First of all, vary your warm-ups. If your players are senior players they can do their own stretching but it is anyway very easy to pick up a good stretching routine through which you can put them. Most trainers nowadays like to start with some sort of running- touch, or one-down or some such, then a stretch (just the opposite of what we used to do- except for my bloody coach).
Build up a repertoire of different warm-ups- double-touch for example, "basketball" if you have use of a full field, "baseball" is another fun game. Change it for each practice. One I like is where you pair players off. They must face each other, hands on each other's shoulders, and then the one must attempt to tramp on the other's toes with either foot. The fellow who is being tramped on tries to dance out of the way without breaking the hands-on-shoulder contact. When you blow the whistle, the roles are changed. It is great fun, tires you quickly and generates howls of laughter.
Another good one in these days when strong upper body and shoulders are so important is hitting the "punchbag”, in other words the contact shields. It is quite hard on the hands though but many sports dealers do sell light sparring gloves for this very purpose.
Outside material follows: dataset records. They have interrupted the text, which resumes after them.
DFT results

When HNMe2 adsorbed on a free monolayer of WSe2 (coverage 0.66 × 10¹⁴ cm⁻², molecular state) is calculated with RPBE-D3//r²SCAN+rVV10 (remark: not checked against measurements), the adsorption energy (negative if bound) is -0.39 eV.
When c-C(CH)CH(O)CHCCCH/Ru(10-11) is calculated with rev-vdW-DF2, the net Bader charge on the adsorbate is -1.48 e, the work function change on adsorption (one adsorbate per 0.93 nm²) is -0.47 eV and the highest harmonic wavenumber of the adsorbate is 3045 cm-1.
We ran RPBE//r²SCAN+rVV10 on the removal of one surface atom as AlCl3(g) on initially clean amorphous Al2O3 with 2.7 O atoms per nm² each replaced by 2 Cl (cell area 1.11 nm²) (remark: not checked against measurements; a rebuilt layer, which a real surface needn't reach; an upper bound; one patch of a glass that a learned potential made) and found that its removal energy (at the easiest site found, with any ligands taken from the surface) is 2.82 eV.
When Hf0.5Zr0.5O2 (polar orthorhombic Pca2₁) doped with Mg on 3.12% of the cation sublattice and charge-balanced by vacancies on 1.56% of O sites (zero external stress, single Zr16Hf15MgO63 SQS cell, concerted ferroelectric switching via tetragonal geometry) is calculated with DFT (PBEsol) (remark: not checked against measurements), the switching barrier is 45.9 meV per formula unit, the energy of the reversed state relative to the start, with the dopants left in place is 9.3 meV per formula unit and the spontaneous polarization (half the charge switched along c) is 50.3 μC/cm².
When the initial uptake of bis(ethylcyclopentadienyl)ruthenium after the inhibitor hexamethyldisilazane (100 Pa; a full layer wherever it stays) on bare Cu(111) surface versus a methylated amorphous SiO2 surface used to model SiOCH, with 2.8 Si-CH3 and 1.4 OH per nm² (precursor partial pressure 10 Pa) is calculated with transition-state theory on r²SCAN+rVV10 (no better than guessing on published processes) (remark: this method missed its lab check on sticking probabilities; first steps on ideal surfaces, not a film's selectivity; one patch of a glass that a learned potential made; the limits are for a further step that takes 1 s or no time; the slab may have a lower form; this approach missed its lab check on selectivity; uptake on Cu(111) may be too high), the lower limit of log10 of the uptake rate on Cu(111) over that on SiOCH (150 °C) is 27.3 and the upper limit of log10 of the uptake rate on Cu(111) over that on SiOCH (150 °C) is 29.7.
When one hafnium atom on an unsupported 1T-phase SnS2 monolayer with one sulfur vacancy on the upper side is calculated with r²SCAN+rVV10 (remark: this method missed its lab check; may not be converged; the highest hop lies on one face, not in the crossing), the energy relative to the free atom (at the transition state for passing through) is -6.15 eV, the energy relative to bulk Hf (at the transition state for passing through) is 0.54 eV and the energy relative to an adatom on the pristine sheet (at the transition state for passing through) is 0.46 eV.
We ran DD-PBE0 on HSE06 geometries on a complex of an interstitial Co atom and Al at a substitutional site (Co_i–Al_Si) in Si (charge 0, spin 1, about C3v symmetry, nucleus: Si with 3 Si at 2.35 Å, 1 Al at 2.47 Å and 1 Co at 2.70 Å, 2.7 Å from the atom with the most spin, mean of 3 alike) (remark: the isotropic part lacks core polarization) and found that its isotropic ²⁹Si hyperfine coupling a is -18.7 MHz and its axial ²⁹Si hyperfine coupling b (A∥ = a + 2b) is -1.84 MHz.
When a Hf-site vacancy (V_Hf) in m-HfO2 (charge +1, spin 1/2, about C1 symmetry, nucleus: Hf with 7 O at 2.03 to 2.19 Å, 2.18 Å from the atom with the most spin) is calculated with HSE06 hybrid DFT (remark: a lower, rearranged state exists; the state is in doubt; the isotropic part lacks core polarization), the isotropic ¹⁷⁷Hf hyperfine coupling a is -22.6 MHz and the axial ¹⁷⁷Hf hyperfine coupling b (A∥ = a + 2b) is -0.70 MHz.
We ran r2SCAN meta-GGA on an O atom (bonded to 3 In and 1 Ga at 1.86 to 2.35 Å) in amorphous InGaO_x (In/Ga = 1/1) (sample 4, generated by quenching, no defect introduced) (remark: such values missed their lab check; a learned potential made the glass) and found that its quadrupole coupling C_Q of ¹⁷O is 4.00 MHz and its field-gradient asymmetry η is 0.66.
When HfO2 (polar orthorhombic Pca2₁) doped with Y on 6.25% of the cation sublattice and charge-balanced by vacancies on 1.56% of O sites ((001) film, εxx = εyy = -3%, single SQS cell (Hf30Y2O63)) is calculated with r2SCAN meta-GGA (remark: not checked against measurements), the mean static permittivity (at fixed strain) is 19.8, the static permittivity normal to the film (at fixed strain) is 21.9, the mean optical permittivity is 4.67, the static permittivity along the long axis a (at fixed strain) is 17.3, the static permittivity along b (at fixed strain) is 20.2 and the static permittivity along the polar axis c (at fixed strain) is 21.9.
We ran unimolecular rate theory on ωB97M-V//PBE0-D3(BJ) on gaseous cyclo[CH(CH2CH3)CH2CH2CH2CH2] (10 Pa in 100 Pa of N2) (remark: this method missed its lab check on main-group rates; faster routes may be missing) and found that its log10 of an upper bound on the total one-step unimolecular decomposition rate in s⁻¹ (100 °C) is -29.3, its log10 of an upper bound on the total one-step unimolecular decomposition rate in s⁻¹ (200 °C) is -18.8, its log10 of an upper bound on the total one-step unimolecular decomposition rate in s⁻¹ (300 °C) is -11.9, its log10 of an upper bound on the total one-step unimolecular decomposition rate in s⁻¹ (400 °C) is -7.1 and its temperature at which an upper bound on the total one-step unimolecular decomposition rate reaches 0.01 s⁻¹ is 555 °C.
When an O atom (in a molecule with no bond to the surface; bonded to C; accepting an H bond from O) of intact adsorbed EtCOOH on am-SiO2 with a surface OH concentration of 4.1 per nm² (surface coverage 0.69 nm⁻²) is calculated with r²SCAN on r²SCAN+rVV10 geometries (remark: one small patch, and a learned potential made the glass; the surface is metastable, as it has a lower form), the Bader charge of O (ground state) is -1.25 e, the Bader charge of O (with the core hole, counting its charge) is -0.70 e and the adsorbate's gain of Bader electrons with the core hole (which overstates the charge transfer) is 0.09.
When gaseous HfOF (name: fluorooxohafnium) is calculated with ωB97M-V//ωB97X-D3(BJ), the Hf 6s share of the extra electron's orbital in the relaxed anion is 71 %, the Hf 5d share of the extra electron's orbital in the relaxed anion is 14 %, the share of the extra electron's orbital in the relaxed anion that lies outside the free atoms' occupied shells is 12 % and the root-mean-square radius of the extra electron's orbital in the relaxed anion is 2.1 Å.
When Ru_i migration in cubic CoSi2 (Fm-3m, cubic) is calculated with r2SCAN meta-GGA (remark: not checked against measurements), the migration barrier (in all three dimensions) is 2.60 eV and the solution energy at the highest saddle (against bulk Ru) is 2.16 eV.
We ran PBE0-D3(BJ) on the gas-phase reaction Al(EtCp)(CH3)2 → Al(cyclo[C(CH2CH2)CHCHCHCH])(CH3) + CH4 and found that its magnitude of the transition state's imaginary frequency is 1445 cm-1, its C-H distance in the transition state (breaking bond) is 1.532 Å, its Al-C distance in the transition state (breaking bond) is 2.172 Å and its C-H distance in the transition state (forming bond) is 1.425 Å.
We ran detailed balance with unit sticking on rev-vdW-DF2 on WBr5 adsorbed on Si-terminated tetragonal WSi2(112) (remark: this method missed its lab check on binding energies) and found that its log10 of the desorption rate constant in s⁻¹ (200 °C) is -17.2, its log10 of the desorption rate constant in s⁻¹ (300 °C) is -11.1 and its log10 of the desorption rate constant in s⁻¹ (400 °C) is -6.8.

Pair off again, one partner carrying the contact shield. With a blast on the whistle, the other fellow lays into the bag raining as many punches on the as he can, left and right hand. Give them a minute, then blow whistle. They will be exhausted! Now the other fellow. Do it three or four times- then you see what they look like!
Players are competitive so the more training games you can use the happier the players will be. If you feel your mauling was poor on Saturday, go through the basics, then design a game which involves mauling only and make it competitive- even if the competition is against a contact-shield or in performing better than your partner. If you set your mind to it you can always come up with something.
No coach should ever be happy to be humdrum. Humdrum coaches make humdrum teams.